Credit: Navid Marvi/Carnegie Science
Key Takeaways:
- New experimental research demonstrates that sub-Neptune exoplanets, the most common class discovered, could possess large quantities of liquid water.
- The study simulated early planetary conditions, subjecting hydrogen (representing an atmosphere) and iron-rich silica melt (representing a magma ocean) to extreme pressure and temperature.
- Experiments showed substantial dissolution of hydrogen into the melt and the production of significant water quantities via iron-oxide reduction by molecular hydrogen.
- This work provides the first experimental evidence for a natural mechanism of water creation during planet formation, impacting our understanding of planetary interiors, atmospheres, and habitability.
Researchers have discovered more than 6,000 exoplanets in our Milky Way. Of these, the sub-Neptune class, which are smaller than Neptune and more massive than Earth, are the most common. These planets also have atmospheres rich in hydrogen and rocky interiors. Now, new research published in Nature by Carnegie Institution for Science’s Francesca Miozzi and Anat Shahar shows that these worlds could also have large quantities of liquid water.
“Our rapidly increasing knowledge about the vast diversity of exoplanets has enabled us to envision new details about the earliest stages of rocky planet formation and evolution,” Miozzi explained. “This opened the door to considering a new source for planetary water supplies — a long-debated mystery among Earth and planetary scientists — but experiments designed with this purpose in mind were absent.”
Many fields represented
This work is part of the AEThER (Atmospheric Empirical, Theoretical, and Experimental Research) project, which was founded and is led by Shahar. The group brings together experts in astronomy, chemistry, planetary dynamics, petrology, mineral physics, and more. Its goal is to answer basic questions about how rocky planets develop favorable conditions for life. And key to the recent experiments, the group focused on linking planetary atmospheres to the evolution and dynamics of the rocky worlds below them.

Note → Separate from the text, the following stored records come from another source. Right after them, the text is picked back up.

Relaxed structures: MnO2

In MnO2, the spins of the Mn atoms were started parallel, alternating in sign from one plane of Mn to the next, or absent. The atoms, the lattice and the sizes of the moments relaxed in each state.

MnO2 (Pa-3), spins ferromagnetic, relaxed in PBEsol (VASP):
{"group": "Pa-3", "cell": {"a": 4.671}, "sites": [["Mn", "4a", 0, 0, 0], ["O", "8c", 0.1567, 0.6567, 0.8433]]}

MnO2 (started in Pa-3), spins alternating (001) planes, relaxed in PBEsol (VASP):
{"group": "Pbca", "cell": {"a": 4.634, "b": 4.653, "c": 4.635}, "sites": [["Mn", "4a", 0, 0, 0], ["O", "8c", 0.1531, 0.6567, 0.8468]]}

MnO2 (Pa-3), no spin, relaxed in PBEsol (VASP):
{"group": "Pa-3", "cell": {"a": 4.58}, "sites": [["Mn", "4a", 0, 0, 0], ["O", "8c", 0.1486, 0.6486, 0.8514]]}
O -5.642 -8.299 -3.577
O 0 -8.247 -3.584
Ba -2.892 -8.117 -3.591
O -4.085 -5.565 -3.587
O -7.243 -5.465 -3.587
O -1.596 -5.544 -3.585
O -2.833 -3.407 -3.587
Ba -5.581 -3.231 -3.587
Ba -0.002 -3.125 -3.587
Ni -5.639 -9.751 -2.382
Ni -0.001 -9.688 -2.384
Ni -2.836 -4.858 -2.391
Ba -0.004 -6.34 -1.713
O -0.001 -1.47 -1.375
Ba -2.865 -11.423 -1.278
Ba -5.607 -6.527 -1.277
O -5.68 -11.232 -1.228
O -6.907 -9.061 -1.193
O -2.798 -6.338 -1.237
O -4.045 -4.186 -1.158
O -1.569 -4.168 -1.202
O -4.431 -9.081 -1.149
O -1.21 -9.107 -1.027
O -7.265 -4.215 -1.029
Ni -5.691 -9.828 -0.003
Ni -2.785 -4.936 -0.012
Ni 0 -0.321 -0.031

Ba in place of one O atom (Ba13Ni12O35, charge +3, atomic moments summing to 0.9 μB), loosely relaxed in r2SCAN:
60
Lattice="0 0 -9.5584 0 -9.7856 0 -8.4746 -4.8928 0" pbc="T T T"
Ni 0 -0.313 -9.524
O -6.909 -10.593 -8.373
O -4.44 -10.574 -8.37
O -5.72 -8.418 -8.368
Ba -3.168 -8.247 -8.375
O -7.215 -5.807 -8.35
O -4.037 -5.68 -8.37
O -1.568 -5.702 -8.374
O -2.757 -3.525 -8.369
Ba -5.312 -3.358 -8.376
Ba -0.004 -3.42 -8.366
O -1.26 -0.913 -8.35
Ba 0 -7.522 -8.35
Ni -5.684 -9.84 -7.166
Ni -2.792 -4.947 -7.167
Ni 0 -0.313 -7.176
O -7.263 -13.968 -6.153
O -1.214 -9.075 -6.153
O -6.903 -9.068 -5.983
O -4.427 -9.081 -6.02
O -4.047 -4.187 -6.021
O -1.572 -4.177 -5.984
Ba -2.831 -11.417 -5.907
O -5.67 -11.234 -5.931
Ba -5.641 -6.519 -5.907
O -2.805 -6.341 -5.932
O 0 -1.468 -5.76
Ba -0.001 -6.34 -5.436
Ni -5.637 -9.747 -4.785
Ni -0.001 -9.675 -4.792
Ni -2.838 -4.855 -4.786
O -4.387 -10.452 -3.591
O -6.878 -10.43 -3.586
O -1.232 -10.334 -3.569
O -5.641 -8.292 -3.591
O -0.001 -8.22 -3.57
Ba -2.891 -8.115 -3.592
O -4.088 -5.559 -3.591
O -1.597 -5.538 -3.587
O -7.244 -5.442 -3.569
O -2.834 -3.4 -3.591
Ba -5.583 -3.227 -3.593
Ba -0.003 -3.081 -3.578
Ni -5.634 -9.745 -2.395
Ni -2.84 -4.853 -2.395
Ni 0 -9.672 -2.349
Ba -0.001 -6.339 -1.711
O 0.001 -1.464 -1.379
Ba -2.833 -11.412 -1.267
O -5.667 -11.23 -1.25
Ba -5.639 -6.516 -1.268
O -2.807 -6.338 -1.251
O -6.9 -9.063 -1.198
O -4.425 -9.076 -1.16
O -4.05 -4.183 -1.161
O -1.574 -4.172 -1.198
O -7.263 -13.968 -0.984
O -1.213 -9.075 -0.984
Ni -5.682 -9.837 -0.015
Ni -2.794 -4.944 -0.016

Ba in place of one O atom (Ba13Ni12O35, charge +1, atomic moments summing to 1 μB), loosely relaxed in r2SCAN:
60
Lattice="0 0 -9.5584 0 -9.7856 0 -8.4746 -4.8928 0" pbc="T T T"
Ni -8.474 -5.154 -9.517
O -6.909 -10.599 -8.378
O -4.436 -10.597 -8.37
O -5.708 -8.434 -8.372
Ba -3.144 -8.28 -8.38
O -4.039 -5.702 -8.369
O -1.568 -5.706 -8.376
O -2.766 -3.539 -8.37
Ba -5.33 -3.387 -8.38
Ba 0 -3.341 -8.38
Ba -0.004 -7.562 -8.324
O -7.183 -5.813 -8.346
O -1.287 -0.923 -8.347
Ni -5.677 -9.852 -7.169
Ni -2.799 -4.958 -7.167
Ni 0.001 -0.266 -7.175
O -7.244 -13.927 -6.123
O -1.234 -9.034 -6.125
O -6.895 -9.079 -5.992
O -4.418 -9.081 -6.021
Ba -5.708 -6.506 -5.956
O -4.057 -4.186 -6.02
O -1.58 -4.187 -5.991
Ba -2.767 -1.613 -5.956
O -5.661 -11.239 -5.925
O -2.814 -6.346 -5.924
O -0.002 -1.537 -5.673
Ba 0 -6.351 -5.433
Ni -5.628 -9.749 -4.789
Ni -0.002 -9.687 -4.794
Ni -2.848 -4.856 -4.788
Ba -5.604 -13.017 -3.588
O -6.867 -10.431 -3.588
O -4.379 -10.448 -3.594
O -1.253 -10.322 -3.565
O -5.631 -8.29 -3.594
O -0.001 -8.182 -3.567
Ba -2.871 -8.123 -3.587
O -4.096 -5.555 -3.593
O -1.608 -5.539 -3.587
O -7.224 -5.429 -3.565
O -2.844 -3.397 -3.593
Ba 0 -3.091 -3.572
Ni -5.625 -9.745 -2.397
Ni -2.85 -4.852 -2.396
Ni -0.001 -9.683 -2.337
Ba 0 -6.349 -1.708
O -0.001 -1.536 -1.463
O -5.654 -11.231 -1.261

Previous modeling demonstrated that hydrogen interacting with iron-bearing magma during planet formation can produce significant quantities of water. But there’s never been an experiment to show that this can happen.
Quite a process
Miozzi and Shahar led a team of researchers in an experiment designed to have hydrogen, representing the early planetary atmosphere, and iron-rich silica melt, representing the formative magma ocean, combine as they would on a forming planet. They did this by subjecting samples to nearly 600,000 times atmospheric pressure and heating them to more than 4,000 degrees Celsius (7,200 degrees Fahrenheit).
“Our work provided the first experimental evidence of two critical processes from early planetary evolution,” Miozzi said. “We showed that a copious amount of hydrogen is dissolved into the melt and significant quantities of water are created by iron-oxide reduction by molecular hydrogen.”
This experiment demonstrated that large amounts of hydrogen can be stored in a magma ocean while water is forming. The results can help scientists get a handle on the physical and chemical properties of planetary interiors — especially their cores — and also the makeup of their atmospheres.
“The presence of liquid water is considered critical for planetary habitability,” Shahar said. “This work demonstrates that large quantities of water are created as a natural consequence of planet formation. It represents a major step forward in how we think about the search for distant worlds capable of hosting life.”